Wednesday, September 30, 2009

Peace in Rio Del Mar



We just returned from a trip to Pinecrest Lake in the Sierras, just north of Yosmite, 1 mile west of Strawberry. We camped in site C14. A great location private, peaceful, not too close to the road and not too far from the lake or the store. The weather was perfect for most, but more hot and dry than I prefer. We took the 4.5 mile hike around the lake where there are fantastic views of the surrounding granite mountains, trees, and the lake itself.

Most of the people we encountered were oddly from the Santa Cruz area. We exchange numbers with one retired couple and plan to have them for over for dinner soon. We also ran into members of the Santa Cruz Fire Department during our lake hike. Nice strong men on the go.

I took an inflatable raft onto the lake to fish. It was too small and difficult to maneuver, the ore locks are in the wrong place. They were too close to me, the ore jamming my body. After I managed to squirm 180 degrees to the opposite end, they were too far away. It was even more difficult fishing from the thing. I plan on selling it on craigs list. I rowed across the lake and trolled a spinning lure which was hit with a good strike about mid way into the lake. I thought it was strange that the fish wasn't caught on that big sharp treble hook. I found a spot on the south side of the lake where the fish were hitting the surface all around and stopped. Changed to power bait and casted. The bait snagged on the bottom immediately. I pulled the line and it dragged my rubber dingy directly over the bolder or log I'd caught below. Suddenly there was a snap and my pole was broken in half. I was in shock and couldn't believe what had just happened, it was surreal. In 45 years of fishing I've never experienced this before. I was also hoping that no one on shore noticed the red faced idiot with the half pole in the rubber dingy. I left the area immediately and switch to the backup fly rod. Casted about with a dry fly in a cramped manner. After a couple hours I needed a bathroom and to get out of that thing so I decided to head in. At that moment a fish struck my fly and came toward me. Reeling in I felt a couple of good strong exciting tugs and had the immediate thought that I could fish all day. Then suddenly the fish was gone and the fly was free. Once again I found myself trying to comprehend how that could happen. I rowed in. Everyone that I talked with later told me that it was a slow day and they had caught only 3 or 4 fish. Next time I'll just fish from shore.

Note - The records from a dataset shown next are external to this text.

Calculated properties

Fe2 Ni1 W2 (Cmmm); PBEsol (remark: doubtful: the cell and its end members may not have kept one structure); enthalpy of mixing ΔH_mix from the Fmmm end members Fe4Ni and W4Ni: 36.84 meV atom⁻¹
First-principles data

Calculations on the gas-phase reaction RuOF → RuO + F with rev-vdW-DF2//PBE0-D3(BJ) (remark: not checked against measurements; a ground state's spin is unsure; spin-orbit coupling is treated only roughly) yield a reaction enthalpy at 298 K of 513.3 kJ mol⁻¹.
With DD-RSH-CAM, we obtain for a Fe interstitial (Fe_i) in alpha-aluminum(III) oxide (#167) a nearest-neighbour distance dNN of Fe (neighbour: O), charge +5 of 1.82 angstrom, a nearest-neighbour distance dNN of Fe (neighbour: O), charge +3 of 1.93 angstrom, a nearest-neighbour distance dNN of Fe (neighbour: O), charge +2 of 1.99 angstrom, a nearest-neighbour distance dNN of Fe (neighbour: O), charge +1 of 2.05 angstrom, a nearest-neighbour distance dNN of Fe (neighbour: O), charge -1 of 2.07 angstrom and a nearest-neighbour distance dNN of Fe (neighbour: O), charge -2 of 2.12 angstrom.
With transition-state theory on r2SCAN+rVV10, we obtain for butanal adsorbed on bare Pt(111) (1.07 nm² cell) (remark: its electronic state is in doubt) an Arrhenius Ea for molecular desorption at 250 °C of 0.90 eV, a log10 of the prefactor of molecular desorption in s⁻¹ at 250 °C of 18.3, a log10 of the molecular desorption rate constant in s⁻¹ at 150 °C of 7.5, a log10 of the molecular desorption rate constant in s⁻¹ at 250 °C of 9.6, a log10 of the molecular desorption rate constant in s⁻¹ at 350 °C of 11.0 and a log10 of the molecular desorption rate constant in s⁻¹ at 450 °C of 12.0.
With r2SCAN-D4//ωB97X-D3(BJ), we obtain for the gas-phase dissociative ionization e⁻ + TiCpBr2 → TiBr2⁺ + Cp + 2 e⁻ (remark: not checked against measurements) a thermodynamic threshold energy at 0 K of 11.83 eV.
Calculations on wz-AlN with a cation-site Lu concentration of 8.33% ((0001) film at -1% biaxial strain, one quasi-random Al44Lu4N48 cell) with LDA (remark: the same calculation in r2SCAN+rVV10 missed its lab check) yield a piezoelectric coupling coefficient kt^2 of 7.9 %.
Calculations on the splitting of surface-bound SiClF3 into surface-bound SiF3 and one chlorine adatom on the silicon/titanium-terminated (131) face of C54 TiSi2 (a-axis shortest, c-axis longest) with harmonic transition-state theory on rev-vdW-DF2 (remark: this method missed its lab check on barriers) yield a log10 of the forward rate coefficient in s⁻¹ at 200 °C of 11.2, a log10 of the forward rate coefficient in s⁻¹ at 300 °C of 11.4, a log10 of the forward rate coefficient in s⁻¹ at 400 °C of 11.6, a log10 of the backward rate constant in site⁻¹ s⁻¹ at 300 °C and unit coverages of -5.1 and a log10 of the fraction of gas-phase collisions with the surface that lead to reaction at 300 °C of -0.2.
Calculations on the reaction Hf* + 4 F* + 3 H2(g) → Hf vacancy + HfH3F(g) + 3 HF(g) at a top Hf atom (originally bonded to 6 F) on HfF4(100) (1.52 nm² cell) with ωB97M-V//r2SCAN+rVV10 (remark: r2SCAN+rVV10 missed its lab check on which materials etch) yield an overall reaction energy per atom removed of 10.22 eV.
With PBE0-D3(BJ)//ωB97X-D3(BJ), we obtain for the gas-phase ion-pair formation e⁻ + CF3CH=CHCF3 → CF3CHCH⁻ + CF3⁺ + e⁻ (parent molecule: (E)-1,1,1,4,4,4-hexafluoro-2-butene) (remark: not checked against measurements) a thermodynamic threshold energy at 0 K of 12.11 eV.
With ωB97M-V without VV10//ωB97X-D3(BJ), we obtain for gaseous CHF2Br (name: bromodifluoromethane) a μ_tot of 1.38 D and a mean electronic polarisability at zero frequency of 5.73 Å³.
Calculations on the reaction Si-Si + H2O → Si-OH + H-Si of one molecule with one Si-Si bond in amorphous SiOₓ with x = 1.75 (modelled as Si40O70) (at one 2.35 Å bond picked for a low product and as typical, with the attacked Si bonded to 3 O and 1 Si, and the leaving Si to 3 O and 1 Si at angles of 102°, 103° and 132° to the bond, in the product) with r2SCAN+rVV10 (remark: the glass is a bond-switching model) yield a separation between the attacked Si and the departing Si of 3.77 angstrom, a Si–O_mol distance at the attacked Si of 1.63 angstrom, a d(O_molecule–H_transferred) of 4.03 angstrom and an interatomic distance between the departing Si and the migrating H of 1.46 angstrom.
Calculations on isolated yttrium atom on a free-standing hexagonal BN monolayer with a quadruple vacancy, formed by removing one B atom and the three atoms bonded to it (where it lands) with r2SCAN+rVV10 yield an electrons lost by Y according to Bader charge analysis of 1.58 e, a Hirshfeld magnetic moment of Y of 0.33 μ_B, a spin moment of the whole cell (N↑ − N↓) of 1 μ_B, a shortest Y–B distance d_min of 2.49 angstrom and a shortest Y–N distance d_min of 2.69 angstrom.
Calculations on the gas-phase dissociative ionization e⁻ + SiH(NHtBu)2 → Si(NHtBu)2 + H⁺ + 2 e⁻ with r2SCAN-D4//ωB97X-D3(BJ) (remark: not checked against measurements) yield a thermodynamic threshold energy at 0 K of 15.50 eV.
Calculations on Mo on pristine free-standing 1L h-BN (single atom) with RPBE on r2SCAN+rVV10 geometries (remark: not checked against measurements; assumes that the spin changes freely) yield a permeation barrier across the sheet, referenced to the landing site of 4.94 eV.
Calculations on the aqueous cleavage of the B-N bond of B(NH2)(OH)-NHB(NH2)2 (a cluster model of boron nitride) by acid hydrolysis with H3O⁺ (3 further explicit waters, etchant at 1 mol/L, associative path) with PBE0-D3(BJ)/SMD//B3LYP-D4 (remark: this method missed its lab check) yield a Gibbs free energy of the third intermediate (adduct) relative to the separated reactants at 25 °C of -50.1 kJ mol⁻¹, a free energy of the B–N bond-breaking transition state TS4 relative to the isolated reactants at 25 °C of -11.4 kJ mol⁻¹ and a free energy of the product complex with respect to the isolated reactants at 25 °C of -39.2 kJ mol⁻¹.
Calculations on a full inhibitor layer of pentanenitrile (bound by BuCN → C5H8N* + ½ H2) on bare TiN(100) (1.78 nm² cell, 2.8 molecules per nm²) with r2SCAN+rVV10 yield an average C-Ti bond length to the surface of 2.38 angstrom, an average N-Ti bond length to the surface of 2.20 angstrom, a Bader charge of the largest adsorbed moiety of a molecule, averaged over the molecules of -0.65 e and a dipole moment change per cell with respect to the uninhibited surface (positive end outward = positive) of -0.74 e Å.
With rev-vdW-DF2//r2SCAN+rVV10, we obtain for the reaction Ti(NMe2)4 → Ti(NMe2)3* + NMe2* (Ti(NMe2)4 = tetrakis(dimethylamido)titanium) on a-HfO2 with an OH site density of 6.7 sites/nm² (1.19 nm² cell) (remark: r2SCAN+rVV10 missed its lab check on barriers; a lower path may exist; includes a rearrangement of the surface; one patch of a glass that a learned potential made) an activation barrier relative to the adsorbed state of 1.16 eV.
Calculations on the asymmetric 61.9° grain boundary (1 -5 5)/(-7 -1 1) (Σ17) in fcc Al with PBEsol + Landauer transport (remark: the same calculation in r2SCAN missed its lab check) yield a resistance–area product (RA) of 0.327 fΩ m², a mean electron reflectance with the (1 -5 5) grain as the incident side of 30.5 %, a mean electron reflectance with the (-7 -1 1) grain as the incident side of 35.0 % and an area-normalised Landauer conductance, G/A of 1.001 ×10¹⁵ S/m².
With ωB97M-V//r2SCAN+rVV10, we obtain for the reaction Sc* + 3 F* + 2 HNMe2(g) → Sc vacancy + ScF(NMe2)2(g) + 2 HF(g) at a top Sc atom (originally bonded to 5 F) on fivefold-coordinated site on ScF3(100) (1.62 nm² cell) (remark: r2SCAN+rVV10 missed its lab check on which materials etch; the vacancy's form may be peculiar to r2SCAN+rVV10) an overall reaction energy per atom removed of 8.10 eV.
Calculations on Ru impurity at the Σ5 (210)[001] symmetric tilt grain boundary in face-centered cubic Rh (one solute atom per 0.81 nm²) with GGA-PBEsol (remark: only its sign in r2SCAN was checked against measurements) yield a Rice-Wang embrittlement energy per solute atom, signed negative for embrittlers and positive for cohesion enhancers, solute not redistributed after cleavage of 0.25 eV.
Calculations on rock salt GaN with Zn on 25% of the cation sites and Hf on 25% of the cation sites (stress-free, one quasi-random Ga24Zn12Hf12N48 cell) with GGA-PBEsol (remark: not checked against measurements) yield a cell parameter a of 4.351 angstrom.
Calculations on the O-B pair (O_i–B_Si) in 4H-carborundum (4H polytype, charge 0, spin 1/2, on the hexagonal site of Si, about C1 symmetry, nucleus: B with 1 O at 1.38 Å and 2 C at 1.59 Å, part of the defect, 2.59 Å from the atom with the most spin) with HSE yield a nuclear quadrupole coupling constant of ¹¹B of 4.33 MHz, an EFG asymmetry parameter η of 0.35 and a N↑ − N↓ in the atom's Voronoi cell of 0.018 electrons.
Calculations on the reaction HfCl4 → HfCl3* + Cl* at a full inhibitor layer of iodoethane (bound by EtI → C2H4* + I* + ½ H2; 2.5 per nm²), less one molecule per cell, on bare Ru(0001) (1.57 nm² cell) with rev-vdW-DF2//r2SCAN+rVV10 (remark: not checked against measurements; from a constrained structure, not a true saddle) yield a TS energy relative to separated reactants of -1.87 eV, an activation barrier relative to the adsorbed state of 0.43 eV and an inhibitor-induced shift in transition-state energy (inhibited minus uninhibited surface, each at its best site) of 0.46 eV.
Calculations on the reaction SiH2(g) + Cl* → SiH2Cl* (insertion in a surface bond) at a surface Ge atom on Ge(110) surface covered with adsorbed chlorine (1.36 nm² cell) with r2SCAN+rVV10 (remark: includes the strain of a crowded layer) yield a d(Si-Ge) of the new bond, product of 2.46 angstrom and a d(Si-Cl) of the new bond, product of 2.04 angstrom.
With r²SCAN, we obtain for an O atom (bonded to 2 Ga and 1 Zn; 2.98 Å from the defect) at an O vacancy (charge +2; the missing O was bonded to 1 In and 2 Ga; nearest metals Ga at 1.9 Å, Ga at 2.0 Å, In at 2.6 Å, In at 3.0 Å and Zn at 3.5 Å) in amorphous InGaZnO4 of low density (5.24 g/cm³) (remark: such values missed their lab check; a learned potential made the glass) a C_Q(¹⁷O) of 7.04 MHz and an EFG asymmetry parameter η of 0.24.
Calculations on the reaction WOI4* → WI4* + O* on W(110) with harmonic transition-state theory on rev-vdW-DF2 (remark: this method missed its lab check on barriers; no saddle, as the path falls straight to the products; a reactant or product has no intact minimum; further bonds break past the saddle) yield a log10 of the backward rate constant in site⁻¹ s⁻¹ at 300 °C and unit coverages of 4.4.
Calculations on CHCHC adsorbed on Ir(111) with rev-vdW-DF2 yield a net Bader charge of the adsorbate of -0.48 e, a ΔWF on adsorption, 1.03 nm² per adsorbate of -0.57 eV and a highest harmonic wavenumber of the adsorbate of 3046 cm^-1.
Calculations on CH3C(O)O_ads on molybdenum (321) with rev-vdW-DF2 yield a shortest O–Mo bond length between adsorbate and surface of 2.08 angstrom, a longest C-H bond length in the adsorbate of 1.10 angstrom, an intramolecular C–C bond length of the adsorbed species of 1.50 angstrom and a longest C-O bond length in the adsorbate of 1.28 angstrom.
Calculations on the fragmentation pathway [SnFCl]⁺ → SnF + [Cl]⁺ (gas phase) with ωB97M-V//ωB97X-D3(BJ) (remark: not checked against measurements) yield a ΔE of dissociation at 0 K of 6.60 eV.
Calculations on the reaction O-SiH2(NEt2)* + H2O + H2O → O-SiH2(OH)* + HNEt2 + H2O (co-reactant's ligand exchange; following O-H* + SiH2(NEt2)2 → O-SiH2(NEt2)* + HNEt2; the grafted Si is bonded to one O of the surface) on α-cristobalite SiO2(101) with 4.9 single silanols per nm² (1.63 nm² cell) with transition-state theory on rev-vdW-DF2//r2SCAN+rVV10 (remark: r2SCAN+rVV10 missed its lab check on barriers; a higher saddle may lie on the way) yield a lg(k/s⁻¹), adsorbed state → TS, at 100 °C of -1.1, a lg(k/s⁻¹), adsorbed state → TS, at 200 °C of 1.4, a lg(k/s⁻¹), adsorbed state → TS, at 300 °C of 3.0 and a lg(k/s⁻¹), adsorbed state → TS, at 400 °C of 4.2.
Calculations on a H interstitial (H_i) in rutile tin(IV) oxide (#136) (charge +1, no free-carrier scattering, 1e20 defects/cm³, averaged over directions) with PBEsol (partly with r2SCAN force constants) + T-matrix and Boltzmann transport (remark: the same calculation in r2SCAN missed its lab check on dopants that give free carriers; the defect's scattering is probably a little low) yield a kL (T = 300 K, boundary scattering length 20 nm) of 10.1 W m⁻¹ K⁻¹, a kL (T = 300 K, boundary scattering length 100 nm) of 18.2 W m⁻¹ K⁻¹ and a kL (T = 300 K, boundary scattering length 1000 nm) of 27.6 W m⁻¹ K⁻¹.
With ωB97M-V/SMD//B3LYP-D4, we obtain for aqueous-phase scission of the gallium–phosphorus bond in GaCl2(H2O)-PH2 (a molecular model for GaP) by H3PO4 (3 further explicit waters, etchant at 1 mol/L, a path on which the metal first binds the new group) (remark: this method missed its lab check; includes the metal's uptake of water; the metal may hold too few waters) an electronic energy ΔE of the prereaction complex referenced to the free reactants of -55.6 kJ mol⁻¹, a relative electronic energy of TS1 (Ga–O bond forming, separated reactants = 0) of -31.8 kJ mol⁻¹, an electronic energy change from the separated reactants to the first intermediate (metal bearing a new group other than water, bond still intact) of -74.4 kJ mol⁻¹, a ΔE(TS2, 2 H transfers) relative to separated reactants of -18.6 kJ mol⁻¹, a second-intermediate electronic energy (bond not yet cleaved, incoming non-water group coordinated to the metal, zero at infinitely separated reactants) of -63.5 kJ mol⁻¹ and an electronic energy of TS3 (Ga-P bond cleavage) relative to the separated reactants of -59.1 kJ mol⁻¹.
With DD-RSH-CAM, we obtain for a F dopant on a Se site (FSe) in 2H-molybdenum(IV) selenide (remark: this method missed its lab check on levels) a PL band width W(300 K) for electron capture by the +1 state of 0.31 eV.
r²SCAN run on monoclinic K6Ge2O7 in P21/c finished: number of electrons in occupied 3p states per K atom = 6.0, DOS-weighted average of E − E_VBM over occupied K 3p states = -12.01 eV, number of electrons in occupied 4s states per Ge atom = 0.6, DOS-weighted average of E − E_VBM over occupied Ge 4s states = -5.99 eV, number of electrons in occupied 4p states per Ge atom = 1.0, DOS-weighted average of E − E_VBM over occupied Ge 4p states = -2.85 eV
r²SCAN run on tetragonal Zn2Rh2Ge in P4/mbm finished: number of electrons in occupied 4d states per Rh atom = 8.6, centroid of the occupied Rh 4d PDOS (EF = 0) = -2.99 eV, number of electrons in occupied 3d states per Zn atom = 10, centroid of the occupied Zn 3d PDOS (EF = 0) = -7.43 eV, number of electrons in occupied 4s states per Ge atom = 1.5, centroid of the occupied Ge 4s PDOS (EF = 0) = -9.74 eV
r²SCAN run on Hf6GaAs2 in P-62m finished: number of electrons in occupied 4s states per As atom = 1.5, centroid of the occupied As 4s PDOS (EF = 0) = -12.18 eV, number of electrons in occupied 4p states per As atom = 3.7, centroid of the occupied As 4p PDOS (EF = 0) = -4.32 eV
r2SCAN+rVV10 run on rhombohedral La7TlCl12 in R-3 finished: number of electrons in occupied 5d states per La atom = 1.7, DOS-weighted average of E − E_VBM over occupied La 5d states = -3.61 eV, number of electrons in occupied 4f states per La atom = 0.2, DOS-weighted average of E − E_VBM over occupied La 4f states = -3.25 eV, number of electrons in occupied 6s states per Tl atom = 1.2, DOS-weighted average of E − E_VBM over occupied Tl 6s states = -6.96 eV
r2SCAN+rVV10 run on orthorhombic Ag2BaSbSe4 in I222 finished: number of electrons in occupied 5p states per Sb atom = 2.5, number of electrons in occupied 4p states per Se atom = 4.8, centroid of the occupied Se 4p PDOS (EF = 0) = -3.21 eV
r²SCAN run on Bi2O2(SeO4) in Ccce finished: number of electrons in occupied 6s states per Bi atom = 1.8, DOS-weighted average of E − E_VBM over occupied Bi 6s states = -7.95 eV, number of electrons in occupied 6p states per Bi atom = 1.2, DOS-weighted average of E − E_VBM over occupied Bi 6p states = -3.56 eV, number of electrons in occupied 4p states per Se atom = 1.4, DOS-weighted average of E − E_VBM over occupied Se 4p states = -5.99 eV
r2SCAN+rVV10 run on orthorhombic CdLaCsPo3 in Cmcm finished: number of electrons in occupied 5p states per Cs atom = 6.0, DOS-weighted average of E − E_VBM over occupied Cs 5p states = -8.62 eV, number of electrons in occupied 5d states per La atom = 1.9, DOS-weighted average of E − E_VBM over occupied La 5d states = -2.05 eV, number of electrons in occupied 4f states per La atom = 0.2, DOS-weighted average of E − E_VBM over occupied La 4f states = -0.81 eV
r²SCAN run on EuMnSbF in P4/nmm finished: number of electrons in occupied 5d states per Eu atom = 1.1, DOS-weighted average of E − E_VBM over occupied Eu 5d states = -5.25 eV, number of electrons in occupied 4f states per Eu atom = 6.9, DOS-weighted average of E − E_VBM over occupied Eu 4f states = -0.12 eV, number of electrons in occupied 3d states per Mn atom = 5.5, DOS-weighted average of E − E_VBM over occupied Mn 3d states = -3.73 eV
r²SCAN run on tetragonal PtRhTaTi in I-4m2 finished: number of electrons in occupied 3d states per Ti atom = 2.9, centroid of the occupied Ti 3d PDOS (EF = 0) = -2.22 eV, number of electrons in occupied 5d states per Ta atom = 3.9, centroid of the occupied Ta 5d PDOS (EF = 0) = -2.97 eV, number of electrons in occupied 4d states per Rh atom = 8.2, centroid of the occupied Rh 4d PDOS (EF = 0) = -3.28 eV
r²SCAN run on orthorhombic LaC6N9 in Cmcm finished: number of electrons in occupied 5d states per La atom = 1.2, DOS-weighted average of E − E_VBM over occupied La 5d states = -4.00 eV, number of electrons in occupied 4f states per La atom = 0.2, DOS-weighted average of E − E_VBM over occupied La 4f states = -2.89 eV, number of electrons in occupied 2p states per C atom = 2.1, DOS-weighted average of E − E_VBM over occupied C 2p states = -4.48 eV
r²SCAN run on tetragonal InHfRh2 in P4/mmm finished: number of electrons in occupied 4d states per Rh atom = 8.4, centroid of the occupied Rh 4d PDOS (EF = 0) = -3.07 eV, number of electrons in occupied 5d states per Hf atom = 2.8, centroid of the occupied Hf 5d PDOS (EF = 0) = -3.43 eV, number of electrons in occupied 5s states per In atom = 1.0, centroid of the occupied In 5s PDOS (EF = 0) = -7.02 eV
r2SCAN+rVV10 run on tetragonal Pd2BaGeSe4 in I-42m finished: number of electrons in occupied 5p states per Ba atom = 6.0, centroid of the occupied Ba 5p PDOS (EF = 0) = -12.99 eV, number of electrons in occupied 4d states per Pd atom = 9.2, centroid of the occupied Pd 4d PDOS (EF = 0) = -2.34 eV, number of electrons in occupied 4s states per Ge atom = 1.4, centroid of the occupied Ge 4s PDOS (EF = 0) = -9.86 eV
r²SCAN run on Eu2P3O10 in Cm finished: number of electrons in occupied 5d states per Eu atom = 0.9, centroid of the occupied Eu 5d PDOS (EF = 0) = -5.56 eV, number of electrons in occupied 4f states per Eu atom = 6.5, centroid of the occupied Eu 4f PDOS (EF = 0) = -0.71 eV, number of electrons in occupied 3p states per P atom = 1.0, centroid of the occupied P 3p PDOS (EF = 0) = -7.28 eV
r2SCAN+U run on orthorhombic MnAs3O9 in C2221 finished: number of electrons in occupied 2p states per O atom = 4.9, DOS-weighted average of E − E_VBM over occupied O 2p states = -3.03 eV
r²SCAN run on hexagonal In3Ag2RuMg3 in P-62m finished: number of electrons in occupied 4d states per Ru atom = 7.7, centroid of the occupied Ru 4d PDOS (EF = 0) = -1.77 eV, number of electrons in occupied 4d states per Ag atom = 9.8, centroid of the occupied Ag 4d PDOS (EF = 0) = -5.46 eV, number of electrons in occupied 5s states per In atom = 1.3, centroid of the occupied In 5s PDOS (EF = 0) = -5.91 eV
r2SCAN+rVV10 run on Ba2Sr4Sb3O2 in I4/mmm finished: number of electrons in occupied 2p states per O atom = 5.4, centroid of the occupied O 2p PDOS (EF = 0) = -2.15 eV
r2SCAN+rVV10 run on GaSbTe2 in R-3m finished: number of electrons in occupied 4s states per Ga atom = 1.7, centroid of the occupied Ga 4s PDOS (EF = 0) = -5.09 eV, number of electrons in occupied 4p states per Ga atom = 1.6, number of electrons in occupied 5s states per Sb atom = 1.9, centroid of the occupied Sb 5s PDOS (EF = 0) = -9.40 eV, number of electrons in occupied 5p states per Sb atom = 2.8
r²SCAN run on orthorhombic Cu3AgS2 in Ibam finished: number of electrons in occupied 4d states per Ag atom = 9.9, DOS-weighted average of E − E_VBM over occupied Ag 4d states = -3.75 eV, number of electrons in occupied 3d states per Cu atom = 9.7, DOS-weighted average of E − E_VBM over occupied Cu 3d states = -1.90 eV, number of electrons in occupied 3p states per S atom = 5.0, DOS-weighted average of E − E_VBM over occupied S 3p states = -4.03 eV
r²SCAN run on Sc4TiCu5 in P4/mmm finished: number of electrons in occupied 3d states per Sc atom = 2.0, centroid of the occupied Sc 3d PDOS (EF = 0) = -1.91 eV, number of electrons in occupied 3d states per Ti atom = 3.0, centroid of the occupied Ti 3d PDOS (EF = 0) = -1.56 eV, number of electrons in occupied 3d states per Cu atom = 9.7, centroid of the occupied Cu 3d PDOS (EF = 0) = -3.38 eV
r²SCAN run on K2C3O5N4 in P21/c finished: number of electrons in occupied 2p states per N atom = 2.6, DOS-weighted average of E − E_VBM over occupied N 2p states = -5.73 eV
r²SCAN run on KNaPrTaO5 in P4/nmm finished: number of electrons in occupied 3p states per K atom = 6.0, DOS-weighted average of E − E_VBM over occupied K 3p states = -12.67 eV, number of electrons in occupied 5d states per Pr atom = 1.2, DOS-weighted average of E − E_VBM over occupied Pr 5d states = -2.57 eV, number of electrons in occupied 5d states per Ta atom = 2.5, DOS-weighted average of E − E_VBM over occupied Ta 5d states = -3.27 eV
r2SCAN+rVV10 run on triclinic C20H15FN2O2 in P-1 finished: number of electrons in occupied 2p states per N atom = 3.4, DOS-weighted average of E − E_VBM over occupied N 2p states = -4.16 eV, number of electrons in occupied 2p states per F atom = 5.2, DOS-weighted average of E − E_VBM over occupied F 2p states = -6.52 eV
r²SCAN run on orthorhombic Ga2Cu5Ni in Pbam finished: number of electrons in occupied 3d states per Ni atom = 8.9, centroid of the occupied Ni 3d PDOS (EF = 0) = -1.85 eV, number of electrons in occupied 3d states per Cu atom = 9.7, centroid of the occupied Cu 3d PDOS (EF = 0) = -3.44 eV, number of electrons in occupied 4s states per Ga atom = 1.3, centroid of the occupied Ga 4s PDOS (EF = 0) = -7.30 eV
r2SCAN+rVV10 run on BaPdZnSb2 in P4/nmm finished: number of electrons in occupied 5s states per Sb atom = 1.7, centroid of the occupied Sb 5s PDOS (EF = 0) = -9.76 eV, number of electrons in occupied 5p states per Sb atom = 4.1, centroid of the occupied Sb 5p PDOS (EF = 0) = -3.25 eV
r²SCAN run on triclinic In4Ba in P-1 finished: number of electrons in occupied 5p states per Ba atom = 5.9, centroid of the occupied Ba 5p PDOS (EF = 0) = -14.14 eV, number of electrons in occupied 5s states per In atom = 1.2, centroid of the occupied In 5s PDOS (EF = 0) = -5.53 eV, number of electrons in occupied 5p states per In atom = 2.2, centroid of the occupied In 5p PDOS (EF = 0) = -2.76 eV
r²SCAN run on orthorhombic CuLaSrGe3 in Fmmm finished: number of electrons in occupied 5d states per La atom = 2.2, centroid of the occupied La 5d PDOS (EF = 0) = -2.34 eV, number of electrons in occupied 4f states per La atom = 0.2, centroid of the occupied La 4f PDOS (EF = 0) = -1.82 eV, number of electrons in occupied 3d states per Cu atom = 9.7, centroid of the occupied Cu 3d PDOS (EF = 0) = -3.53 eV
r²SCAN run on monoclinic GaAg3Pd6 in P21/m finished: number of electrons in occupied 4d states per Pd atom = 9.4, centroid of the occupied Pd 4d PDOS (EF = 0) = -2.33 eV, number of electrons in occupied 4d states per Ag atom = 9.8, centroid of the occupied Ag 4d PDOS (EF = 0) = -4.24 eV, number of electrons in occupied 4s states per Ga atom = 1.1, centroid of the occupied Ga 4s PDOS (EF = 0) = -6.98 eV
r²SCAN run on monoclinic HfCrKS4 in P2/m finished: number of electrons in occupied 3p states per K atom = 6.0, DOS-weighted average of E − E_VBM over occupied K 3p states = -13.66 eV, number of electrons in occupied 3d states per Cr atom = 4.7, DOS-weighted average of E − E_VBM over occupied Cr 3d states = -2.00 eV, number of electrons in occupied 5d states per Hf atom = 2.6, number of electrons in occupied 3p states per S atom = 4.8
r2SCAN+U run on triclinic NiCu2Ba2F12 in P-1 finished: number of electrons in occupied 5p states per Ba atom = 6.0, DOS-weighted average of E − E_VBM over occupied Ba 5p states = -9.73 eV, number of electrons in occupied 3d states per Cu atom = 8.7, DOS-weighted average of E − E_VBM over occupied Cu 3d states = -5.72 eV, number of electrons in occupied 3d states per Ni atom = 8.1, DOS-weighted average of E − E_VBM over occupied Ni 3d states = -1.96 eV
r²SCAN run on monoclinic Bi2Rh3Te2 in P21/c finished: number of electrons in occupied 4d states per Rh atom = 8.4, centroid of the occupied Rh 4d PDOS (EF = 0) = -2.63 eV, number of electrons in occupied 6s states per Bi atom = 1.8, centroid of the occupied Bi 6s PDOS (EF = 0) = -11.26 eV, number of electrons in occupied 6p states per Bi atom = 3.0, centroid of the occupied Bi 6p PDOS (EF = 0) = -3.31 eV
r²SCAN run on tetragonal NiFe2Mo in P4/mmm finished: number of electrons in occupied 4d states per Mo atom = 5.4, centroid of the occupied Mo 4d PDOS (EF = 0) = -3.59 eV, number of electrons in occupied 3d states per Fe atom = 6.8, centroid of the occupied Fe 3d PDOS (EF = 0) = -2.66 eV, number of electrons in occupied 3d states per Ni atom = 8.8, centroid of the occupied Ni 3d PDOS (EF = 0) = -2.66 eV
r2SCAN+U run on tetragonal WUK2O6 in I4/mmm finished: number of electrons in occupied 3p states per K atom = 6.0, DOS-weighted average of E − E_VBM over occupied K 3p states = -13.31 eV, number of electrons in occupied 6d states per U atom = 1.6, DOS-weighted average of E − E_VBM over occupied U 6d states = -4.63 eV, number of electrons in occupied 5f states per U atom = 2.6, DOS-weighted average of E − E_VBM over occupied U 5f states = -2.33 eV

The last morning I wanted to make Cyndi a gourmet breakfast, pancakes and bacon, with orange juice and hot coffee. I mixed the batter using milk instead of water, added our remaining two eggs, not called for in the recipe, and threw in plenty of blueberries. The bacon was cooking and the first 3 pancakes were on the griddle.. Cyndi emerged from the tent to find me standing proudly at the cook stove, a perfect campfire burning, table set for breakfast, hot coffee ready and the smell of bacon in the air. Then it happened. Small hard green spiked pine cones began falling like bombs from 60 feet above out of the three log pole pines surrounding our dinning area. Cyndi yelled look out and ran back toward the tent. I was afraid to look up for fear of being hit in the face. I said "don't worry it's unlikely that we'll be hit" as I attempted to calculate the actual odds of being beaned by one of the projectiles. But it was as if the little tree squirrel had had plenty of practice. A moment later I was hit with a painful grazing strike to my back just missing my head. I yelled "ow" moved toward the pancakes to turn them as a direct hit landed in the center of the griddle sending batter flying everywhere and onto my sweat shirt. I retreated to the tent where Cyndi had taken shelter. In a couple minutes the bombardment ceased and I finished the breakfast. The pancakes were great!

Highly recommended, remember C14!!

We returned home in at 10:30 pm pulled into the driveway stopped the engine and got out. We both stood there for a moment and realized that this was the most quit moment we had experienced in 4 days, dead silent and perfect cool moist ocean air. It was good to be back home in the paradise Rio Del Mar again.